■ **EXERCISE PROMPT**
According to the message about making sync() bulletproof in XFS, by how many seconds is writeback pushed back when the VFS writeback assigns a new dirtied_when to a redirtied inode?

From: Christoph Hellwig <hch@xxxxxx>
Subject: xfs: make sync() bulletproof

We've had a few bug reports that we can basically stall filesize updates
forever when an inode is busy.  This seems to be the result of two factors:

 (1) XFS refuses to do a non-waiting ->write_inode if the inode can't be
     locked or is pinned.  A busy inode has a fair chance to be pinned most
     of the time, and thus won't easily be written back without force.
 (2) the VFS writeback assigned a new dirtied_when to an inode redirtied
     from withing ->write_inode, thus pushing back writeback for another
     30 seconds

even worse it seems since about Linux 2.6.36 this can lead to the livelock
detection code in sync(2) skipping writeback of the inode even for the
synchronous pass if file data writeback takes long enough to only complete
once the asynchronous pass is over completely, and thus redirtying the
inode only after the livelock avoidance cutoff of the waiting sync(2)
pass.

This patch changes the XFS sync code to:

 - always log the inode from ->write_inode, no matter if it was a blocking
   call or not.  This means we might stall the writeback thread on the
   inode lock for a short time, but except for that it should not cause
   problems as long as the delaylog option is enabled given that we do
   not cause additional log traffic by logging the inode multiple times
   in a single checkpoint.  This should solve issue (1)
 - add a pass to ->sync_fs to log all inodes that still have unlogged
   changes.  This should solve issue (2) at the expense of possibly
   logging inodes that have only been dirtied after the sync call was
   issued.  Given that logging the inode is cheap, and the radix tree
   gang lookup isn't lifelockable this should be fine, too.

■ **ENTRIES SHOWN**
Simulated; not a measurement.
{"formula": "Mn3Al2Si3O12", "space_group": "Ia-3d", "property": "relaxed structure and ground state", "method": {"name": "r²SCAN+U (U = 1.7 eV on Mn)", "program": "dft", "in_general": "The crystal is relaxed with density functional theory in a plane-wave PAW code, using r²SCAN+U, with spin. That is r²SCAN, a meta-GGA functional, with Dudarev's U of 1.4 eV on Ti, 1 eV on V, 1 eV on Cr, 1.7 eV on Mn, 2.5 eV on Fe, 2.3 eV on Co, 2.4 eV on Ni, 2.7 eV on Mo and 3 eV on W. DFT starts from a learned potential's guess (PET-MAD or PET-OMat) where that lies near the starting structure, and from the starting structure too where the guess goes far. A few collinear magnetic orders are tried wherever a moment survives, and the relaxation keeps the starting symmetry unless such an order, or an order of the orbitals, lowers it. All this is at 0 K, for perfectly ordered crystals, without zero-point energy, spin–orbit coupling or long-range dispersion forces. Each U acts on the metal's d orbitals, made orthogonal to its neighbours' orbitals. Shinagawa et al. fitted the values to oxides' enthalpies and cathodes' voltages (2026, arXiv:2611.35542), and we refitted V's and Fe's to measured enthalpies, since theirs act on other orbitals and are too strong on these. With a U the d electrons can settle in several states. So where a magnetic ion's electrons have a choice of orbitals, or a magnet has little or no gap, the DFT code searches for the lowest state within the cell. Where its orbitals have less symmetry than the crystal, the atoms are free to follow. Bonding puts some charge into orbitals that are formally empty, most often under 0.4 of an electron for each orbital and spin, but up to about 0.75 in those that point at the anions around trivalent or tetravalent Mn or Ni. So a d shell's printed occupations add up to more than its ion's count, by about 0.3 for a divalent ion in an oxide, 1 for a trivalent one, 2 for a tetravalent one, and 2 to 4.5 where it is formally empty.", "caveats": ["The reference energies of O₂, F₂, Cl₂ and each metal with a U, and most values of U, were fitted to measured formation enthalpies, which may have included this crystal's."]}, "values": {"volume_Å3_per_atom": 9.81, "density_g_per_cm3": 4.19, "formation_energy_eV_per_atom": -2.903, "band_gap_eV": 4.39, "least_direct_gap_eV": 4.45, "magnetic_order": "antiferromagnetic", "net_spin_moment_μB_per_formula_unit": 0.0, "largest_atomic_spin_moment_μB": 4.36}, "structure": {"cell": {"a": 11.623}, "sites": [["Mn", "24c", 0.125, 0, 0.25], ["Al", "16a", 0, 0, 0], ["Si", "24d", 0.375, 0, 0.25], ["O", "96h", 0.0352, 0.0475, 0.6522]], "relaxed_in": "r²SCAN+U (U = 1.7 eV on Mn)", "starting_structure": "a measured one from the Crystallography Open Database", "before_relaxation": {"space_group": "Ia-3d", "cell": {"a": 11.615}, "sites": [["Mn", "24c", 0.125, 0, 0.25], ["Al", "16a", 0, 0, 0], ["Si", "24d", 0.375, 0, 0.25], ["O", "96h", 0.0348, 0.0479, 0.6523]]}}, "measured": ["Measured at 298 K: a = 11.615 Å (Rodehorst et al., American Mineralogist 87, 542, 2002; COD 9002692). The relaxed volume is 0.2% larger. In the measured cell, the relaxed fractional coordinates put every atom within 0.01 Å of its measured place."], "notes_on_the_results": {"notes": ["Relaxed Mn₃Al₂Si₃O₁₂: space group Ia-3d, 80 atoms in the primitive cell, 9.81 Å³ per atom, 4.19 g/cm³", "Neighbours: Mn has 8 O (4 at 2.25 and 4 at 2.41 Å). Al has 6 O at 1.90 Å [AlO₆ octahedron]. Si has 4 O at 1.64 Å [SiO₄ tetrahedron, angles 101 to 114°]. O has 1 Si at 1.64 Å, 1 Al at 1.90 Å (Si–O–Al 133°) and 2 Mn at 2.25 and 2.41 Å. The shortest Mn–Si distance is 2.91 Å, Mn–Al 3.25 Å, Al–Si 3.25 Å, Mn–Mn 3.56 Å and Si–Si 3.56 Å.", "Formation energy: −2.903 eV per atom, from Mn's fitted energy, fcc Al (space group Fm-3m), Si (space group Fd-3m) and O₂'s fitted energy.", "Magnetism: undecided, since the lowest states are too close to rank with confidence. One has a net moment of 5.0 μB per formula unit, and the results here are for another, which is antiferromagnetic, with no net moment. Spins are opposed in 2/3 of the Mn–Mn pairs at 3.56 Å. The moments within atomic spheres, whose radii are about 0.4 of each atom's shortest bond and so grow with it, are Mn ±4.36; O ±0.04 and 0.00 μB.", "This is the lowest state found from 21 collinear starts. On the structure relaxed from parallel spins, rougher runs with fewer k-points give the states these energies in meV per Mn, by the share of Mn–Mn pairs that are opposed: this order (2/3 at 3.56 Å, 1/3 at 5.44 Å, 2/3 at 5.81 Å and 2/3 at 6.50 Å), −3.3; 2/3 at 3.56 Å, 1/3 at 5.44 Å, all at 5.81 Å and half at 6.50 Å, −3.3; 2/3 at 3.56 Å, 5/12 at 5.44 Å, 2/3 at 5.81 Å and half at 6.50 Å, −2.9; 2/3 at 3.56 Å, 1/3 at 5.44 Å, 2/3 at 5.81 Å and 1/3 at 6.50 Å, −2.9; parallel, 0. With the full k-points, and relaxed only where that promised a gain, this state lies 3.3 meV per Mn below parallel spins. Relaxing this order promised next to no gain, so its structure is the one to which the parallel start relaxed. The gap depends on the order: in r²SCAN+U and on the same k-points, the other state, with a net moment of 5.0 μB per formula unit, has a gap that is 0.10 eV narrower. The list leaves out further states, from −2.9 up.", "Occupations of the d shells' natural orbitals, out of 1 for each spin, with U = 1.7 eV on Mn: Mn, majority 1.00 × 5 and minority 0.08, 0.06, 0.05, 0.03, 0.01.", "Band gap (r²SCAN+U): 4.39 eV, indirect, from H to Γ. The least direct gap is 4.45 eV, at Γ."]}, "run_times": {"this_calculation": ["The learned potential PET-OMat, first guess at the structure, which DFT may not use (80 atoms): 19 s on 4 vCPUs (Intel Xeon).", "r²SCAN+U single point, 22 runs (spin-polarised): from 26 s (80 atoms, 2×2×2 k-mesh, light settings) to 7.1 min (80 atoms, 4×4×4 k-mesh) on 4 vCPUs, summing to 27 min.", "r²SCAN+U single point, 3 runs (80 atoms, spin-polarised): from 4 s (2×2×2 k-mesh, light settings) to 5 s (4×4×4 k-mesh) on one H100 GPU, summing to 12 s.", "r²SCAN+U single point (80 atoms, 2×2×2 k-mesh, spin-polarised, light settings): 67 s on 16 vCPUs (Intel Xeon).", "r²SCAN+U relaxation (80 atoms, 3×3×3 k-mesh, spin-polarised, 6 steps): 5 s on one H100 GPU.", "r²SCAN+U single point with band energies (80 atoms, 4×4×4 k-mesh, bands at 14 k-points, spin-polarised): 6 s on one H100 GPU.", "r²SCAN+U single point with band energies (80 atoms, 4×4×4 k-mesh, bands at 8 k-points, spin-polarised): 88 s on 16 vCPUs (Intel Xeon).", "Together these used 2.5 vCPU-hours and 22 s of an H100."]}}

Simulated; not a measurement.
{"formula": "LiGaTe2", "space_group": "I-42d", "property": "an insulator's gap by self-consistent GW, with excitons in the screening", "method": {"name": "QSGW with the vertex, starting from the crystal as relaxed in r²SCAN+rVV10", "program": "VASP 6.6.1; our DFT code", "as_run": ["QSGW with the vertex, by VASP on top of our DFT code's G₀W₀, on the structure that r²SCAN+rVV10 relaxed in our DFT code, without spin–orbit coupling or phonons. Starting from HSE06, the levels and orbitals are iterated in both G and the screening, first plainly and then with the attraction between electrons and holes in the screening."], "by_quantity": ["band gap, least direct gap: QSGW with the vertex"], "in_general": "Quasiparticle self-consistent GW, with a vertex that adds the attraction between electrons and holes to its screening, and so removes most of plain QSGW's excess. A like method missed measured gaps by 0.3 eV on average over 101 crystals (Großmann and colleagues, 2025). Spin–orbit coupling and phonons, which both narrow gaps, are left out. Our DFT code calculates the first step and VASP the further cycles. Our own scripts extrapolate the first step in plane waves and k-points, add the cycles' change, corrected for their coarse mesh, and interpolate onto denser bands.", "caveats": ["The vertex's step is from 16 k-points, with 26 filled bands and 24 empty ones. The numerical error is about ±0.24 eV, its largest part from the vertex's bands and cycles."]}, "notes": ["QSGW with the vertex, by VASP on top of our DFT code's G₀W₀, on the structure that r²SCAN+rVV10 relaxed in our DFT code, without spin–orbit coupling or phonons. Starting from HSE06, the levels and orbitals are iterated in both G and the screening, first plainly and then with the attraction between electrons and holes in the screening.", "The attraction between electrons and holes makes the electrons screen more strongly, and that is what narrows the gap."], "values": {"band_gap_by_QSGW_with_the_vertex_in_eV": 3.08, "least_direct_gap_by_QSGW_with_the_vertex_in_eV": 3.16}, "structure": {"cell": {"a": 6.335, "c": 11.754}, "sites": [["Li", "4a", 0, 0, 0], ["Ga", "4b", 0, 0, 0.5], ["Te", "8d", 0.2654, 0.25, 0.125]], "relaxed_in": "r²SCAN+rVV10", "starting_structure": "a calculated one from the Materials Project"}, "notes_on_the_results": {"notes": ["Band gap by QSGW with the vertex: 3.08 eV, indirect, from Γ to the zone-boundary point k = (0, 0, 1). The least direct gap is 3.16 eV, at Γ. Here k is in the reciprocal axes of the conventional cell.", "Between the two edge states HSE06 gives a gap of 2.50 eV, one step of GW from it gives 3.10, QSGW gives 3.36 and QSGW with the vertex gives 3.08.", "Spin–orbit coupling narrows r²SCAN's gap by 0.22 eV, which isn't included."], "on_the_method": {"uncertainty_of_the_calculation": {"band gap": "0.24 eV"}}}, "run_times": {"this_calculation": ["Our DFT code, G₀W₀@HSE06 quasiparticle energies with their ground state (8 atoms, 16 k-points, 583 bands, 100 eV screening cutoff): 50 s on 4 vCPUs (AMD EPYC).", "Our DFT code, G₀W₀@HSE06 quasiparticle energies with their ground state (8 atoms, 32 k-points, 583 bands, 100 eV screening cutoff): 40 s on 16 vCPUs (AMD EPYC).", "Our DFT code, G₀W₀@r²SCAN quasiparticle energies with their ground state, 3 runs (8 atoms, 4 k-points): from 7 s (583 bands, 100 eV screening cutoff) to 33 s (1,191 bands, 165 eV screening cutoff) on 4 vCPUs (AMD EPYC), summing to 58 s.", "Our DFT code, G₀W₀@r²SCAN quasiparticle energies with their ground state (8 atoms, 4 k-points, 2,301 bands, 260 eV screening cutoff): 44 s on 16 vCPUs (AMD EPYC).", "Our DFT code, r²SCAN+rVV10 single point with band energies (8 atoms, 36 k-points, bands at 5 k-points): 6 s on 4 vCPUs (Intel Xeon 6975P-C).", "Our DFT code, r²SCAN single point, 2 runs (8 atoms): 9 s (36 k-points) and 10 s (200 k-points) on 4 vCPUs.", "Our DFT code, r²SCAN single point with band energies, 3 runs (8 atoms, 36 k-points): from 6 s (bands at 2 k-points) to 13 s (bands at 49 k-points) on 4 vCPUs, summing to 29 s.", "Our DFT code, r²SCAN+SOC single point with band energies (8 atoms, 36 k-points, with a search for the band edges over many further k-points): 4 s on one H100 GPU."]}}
---
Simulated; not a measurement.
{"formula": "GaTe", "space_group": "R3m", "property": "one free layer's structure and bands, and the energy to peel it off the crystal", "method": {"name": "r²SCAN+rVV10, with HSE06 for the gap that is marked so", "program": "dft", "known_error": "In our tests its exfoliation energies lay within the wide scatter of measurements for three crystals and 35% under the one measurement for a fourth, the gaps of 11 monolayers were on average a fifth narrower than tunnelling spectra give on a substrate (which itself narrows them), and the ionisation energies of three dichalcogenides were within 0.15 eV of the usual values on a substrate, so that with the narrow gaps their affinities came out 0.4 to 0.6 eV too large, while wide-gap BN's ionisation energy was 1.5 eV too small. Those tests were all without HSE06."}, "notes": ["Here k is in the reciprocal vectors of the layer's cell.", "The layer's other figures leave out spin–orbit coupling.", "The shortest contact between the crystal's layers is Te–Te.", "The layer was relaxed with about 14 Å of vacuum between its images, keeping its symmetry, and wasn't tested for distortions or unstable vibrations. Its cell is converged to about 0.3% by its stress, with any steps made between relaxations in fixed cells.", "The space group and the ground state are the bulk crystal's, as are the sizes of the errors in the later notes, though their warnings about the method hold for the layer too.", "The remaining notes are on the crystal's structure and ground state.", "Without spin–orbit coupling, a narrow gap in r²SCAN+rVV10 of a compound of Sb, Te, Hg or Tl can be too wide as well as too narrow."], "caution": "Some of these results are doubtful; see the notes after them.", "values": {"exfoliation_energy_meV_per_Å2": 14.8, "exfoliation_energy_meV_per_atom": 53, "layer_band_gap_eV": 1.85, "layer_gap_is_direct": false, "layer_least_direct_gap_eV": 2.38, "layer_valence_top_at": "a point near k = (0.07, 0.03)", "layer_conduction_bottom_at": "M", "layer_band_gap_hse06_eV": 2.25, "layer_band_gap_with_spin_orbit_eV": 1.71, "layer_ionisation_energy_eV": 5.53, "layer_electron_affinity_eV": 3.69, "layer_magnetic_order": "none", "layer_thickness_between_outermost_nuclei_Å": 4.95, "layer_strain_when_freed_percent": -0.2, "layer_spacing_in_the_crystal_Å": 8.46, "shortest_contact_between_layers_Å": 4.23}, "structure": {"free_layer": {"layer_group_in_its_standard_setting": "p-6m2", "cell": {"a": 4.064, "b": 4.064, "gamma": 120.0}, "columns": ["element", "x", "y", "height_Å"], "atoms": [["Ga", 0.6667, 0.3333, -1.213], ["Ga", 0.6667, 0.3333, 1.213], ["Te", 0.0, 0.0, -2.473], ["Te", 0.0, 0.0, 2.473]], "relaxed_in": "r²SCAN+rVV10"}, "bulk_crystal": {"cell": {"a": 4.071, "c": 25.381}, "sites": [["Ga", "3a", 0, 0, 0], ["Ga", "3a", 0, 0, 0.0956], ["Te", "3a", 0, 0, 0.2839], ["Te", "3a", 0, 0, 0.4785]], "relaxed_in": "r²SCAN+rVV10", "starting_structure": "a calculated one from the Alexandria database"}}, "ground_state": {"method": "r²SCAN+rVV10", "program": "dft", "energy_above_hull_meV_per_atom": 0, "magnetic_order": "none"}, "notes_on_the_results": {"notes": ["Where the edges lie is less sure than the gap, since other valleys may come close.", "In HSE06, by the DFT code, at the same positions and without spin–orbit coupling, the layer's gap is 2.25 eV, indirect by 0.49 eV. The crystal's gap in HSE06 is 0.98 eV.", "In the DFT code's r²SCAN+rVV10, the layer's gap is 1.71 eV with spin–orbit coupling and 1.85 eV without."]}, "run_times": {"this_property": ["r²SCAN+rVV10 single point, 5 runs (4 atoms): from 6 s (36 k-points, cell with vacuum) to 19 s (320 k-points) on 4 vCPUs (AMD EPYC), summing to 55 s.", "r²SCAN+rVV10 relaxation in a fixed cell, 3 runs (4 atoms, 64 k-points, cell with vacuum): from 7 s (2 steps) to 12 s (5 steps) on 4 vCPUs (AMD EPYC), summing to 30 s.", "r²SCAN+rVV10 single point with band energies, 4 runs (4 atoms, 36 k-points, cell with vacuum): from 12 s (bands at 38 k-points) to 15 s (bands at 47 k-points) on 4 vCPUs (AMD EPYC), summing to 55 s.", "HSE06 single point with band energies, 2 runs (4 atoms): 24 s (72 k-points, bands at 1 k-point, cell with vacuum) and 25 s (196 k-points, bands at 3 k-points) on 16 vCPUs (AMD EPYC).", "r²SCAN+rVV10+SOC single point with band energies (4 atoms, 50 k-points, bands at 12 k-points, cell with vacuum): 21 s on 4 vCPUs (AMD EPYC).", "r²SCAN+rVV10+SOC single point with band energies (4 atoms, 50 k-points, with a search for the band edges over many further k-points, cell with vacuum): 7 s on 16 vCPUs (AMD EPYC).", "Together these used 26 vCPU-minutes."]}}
--
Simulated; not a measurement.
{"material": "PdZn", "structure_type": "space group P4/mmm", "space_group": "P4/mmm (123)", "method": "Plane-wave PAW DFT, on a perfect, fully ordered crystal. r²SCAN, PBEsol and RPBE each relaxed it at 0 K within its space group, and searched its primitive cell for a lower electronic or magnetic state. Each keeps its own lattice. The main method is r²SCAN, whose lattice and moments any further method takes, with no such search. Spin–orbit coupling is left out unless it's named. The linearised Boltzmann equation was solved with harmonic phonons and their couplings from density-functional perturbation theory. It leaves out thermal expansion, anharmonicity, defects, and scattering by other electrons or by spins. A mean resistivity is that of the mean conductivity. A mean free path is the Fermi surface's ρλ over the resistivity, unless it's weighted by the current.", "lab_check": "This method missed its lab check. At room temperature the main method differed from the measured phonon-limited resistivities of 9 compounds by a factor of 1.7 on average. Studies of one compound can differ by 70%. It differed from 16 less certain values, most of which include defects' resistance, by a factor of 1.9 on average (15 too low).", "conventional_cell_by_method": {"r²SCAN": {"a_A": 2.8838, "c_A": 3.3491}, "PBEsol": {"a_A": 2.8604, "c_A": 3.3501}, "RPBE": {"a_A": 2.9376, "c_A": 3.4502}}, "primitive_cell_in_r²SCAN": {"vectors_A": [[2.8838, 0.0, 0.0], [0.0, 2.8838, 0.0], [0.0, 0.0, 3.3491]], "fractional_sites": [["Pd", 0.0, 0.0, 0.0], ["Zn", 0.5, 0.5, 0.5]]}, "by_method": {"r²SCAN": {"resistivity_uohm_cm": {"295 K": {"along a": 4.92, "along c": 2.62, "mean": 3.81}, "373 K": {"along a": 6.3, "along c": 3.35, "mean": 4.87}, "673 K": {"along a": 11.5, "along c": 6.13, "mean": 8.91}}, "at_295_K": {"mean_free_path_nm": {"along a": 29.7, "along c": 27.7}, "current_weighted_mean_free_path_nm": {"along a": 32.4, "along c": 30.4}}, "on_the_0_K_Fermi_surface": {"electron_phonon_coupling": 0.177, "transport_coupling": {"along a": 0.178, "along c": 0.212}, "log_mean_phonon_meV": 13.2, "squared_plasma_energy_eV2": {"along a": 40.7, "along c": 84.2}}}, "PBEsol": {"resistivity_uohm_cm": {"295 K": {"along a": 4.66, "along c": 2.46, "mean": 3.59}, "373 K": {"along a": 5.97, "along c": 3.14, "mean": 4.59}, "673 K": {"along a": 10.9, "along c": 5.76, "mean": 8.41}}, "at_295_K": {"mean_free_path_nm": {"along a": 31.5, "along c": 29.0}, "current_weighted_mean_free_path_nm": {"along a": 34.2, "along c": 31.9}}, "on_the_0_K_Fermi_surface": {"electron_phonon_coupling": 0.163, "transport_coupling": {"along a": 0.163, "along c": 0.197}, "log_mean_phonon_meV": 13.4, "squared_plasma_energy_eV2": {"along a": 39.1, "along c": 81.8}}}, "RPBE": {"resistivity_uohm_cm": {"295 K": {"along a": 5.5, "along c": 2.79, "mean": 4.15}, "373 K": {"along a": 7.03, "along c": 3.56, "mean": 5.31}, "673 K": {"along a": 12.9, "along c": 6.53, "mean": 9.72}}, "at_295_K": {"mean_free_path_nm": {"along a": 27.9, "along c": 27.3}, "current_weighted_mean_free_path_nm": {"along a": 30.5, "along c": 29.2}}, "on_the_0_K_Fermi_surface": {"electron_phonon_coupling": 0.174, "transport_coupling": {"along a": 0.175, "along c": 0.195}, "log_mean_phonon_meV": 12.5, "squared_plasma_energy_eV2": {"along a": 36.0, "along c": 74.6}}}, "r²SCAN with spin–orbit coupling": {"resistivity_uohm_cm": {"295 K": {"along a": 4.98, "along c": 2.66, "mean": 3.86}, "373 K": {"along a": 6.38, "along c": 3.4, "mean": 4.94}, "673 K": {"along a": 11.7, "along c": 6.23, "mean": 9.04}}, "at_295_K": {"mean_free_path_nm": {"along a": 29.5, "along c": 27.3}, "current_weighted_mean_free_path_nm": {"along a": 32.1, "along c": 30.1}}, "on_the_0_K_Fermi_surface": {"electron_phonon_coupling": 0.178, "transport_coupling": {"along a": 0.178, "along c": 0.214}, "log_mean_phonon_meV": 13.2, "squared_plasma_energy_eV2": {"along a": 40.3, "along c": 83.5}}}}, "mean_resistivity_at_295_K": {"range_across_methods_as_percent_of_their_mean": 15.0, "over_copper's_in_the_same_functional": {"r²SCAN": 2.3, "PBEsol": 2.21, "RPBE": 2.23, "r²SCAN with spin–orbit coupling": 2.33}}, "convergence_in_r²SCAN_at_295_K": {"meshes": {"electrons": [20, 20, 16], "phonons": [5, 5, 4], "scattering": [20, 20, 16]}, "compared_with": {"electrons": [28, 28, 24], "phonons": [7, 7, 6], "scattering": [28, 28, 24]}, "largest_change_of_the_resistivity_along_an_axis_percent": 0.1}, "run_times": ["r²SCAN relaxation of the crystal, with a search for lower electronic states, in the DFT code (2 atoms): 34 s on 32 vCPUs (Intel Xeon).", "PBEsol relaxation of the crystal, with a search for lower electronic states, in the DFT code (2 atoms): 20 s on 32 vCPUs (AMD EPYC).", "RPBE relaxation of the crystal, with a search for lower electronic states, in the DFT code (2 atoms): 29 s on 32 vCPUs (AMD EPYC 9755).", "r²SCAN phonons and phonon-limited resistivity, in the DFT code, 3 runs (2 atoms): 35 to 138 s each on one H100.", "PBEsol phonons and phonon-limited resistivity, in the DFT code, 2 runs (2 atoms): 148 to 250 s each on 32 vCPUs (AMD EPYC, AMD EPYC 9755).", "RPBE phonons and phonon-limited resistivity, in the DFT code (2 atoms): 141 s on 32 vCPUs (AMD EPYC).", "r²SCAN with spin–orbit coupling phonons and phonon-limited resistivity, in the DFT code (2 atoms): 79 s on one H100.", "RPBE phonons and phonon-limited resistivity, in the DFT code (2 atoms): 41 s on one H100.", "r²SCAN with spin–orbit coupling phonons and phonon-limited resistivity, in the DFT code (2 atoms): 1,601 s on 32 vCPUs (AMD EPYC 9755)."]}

■ **ANSWER BELOW**
Another 30 seconds.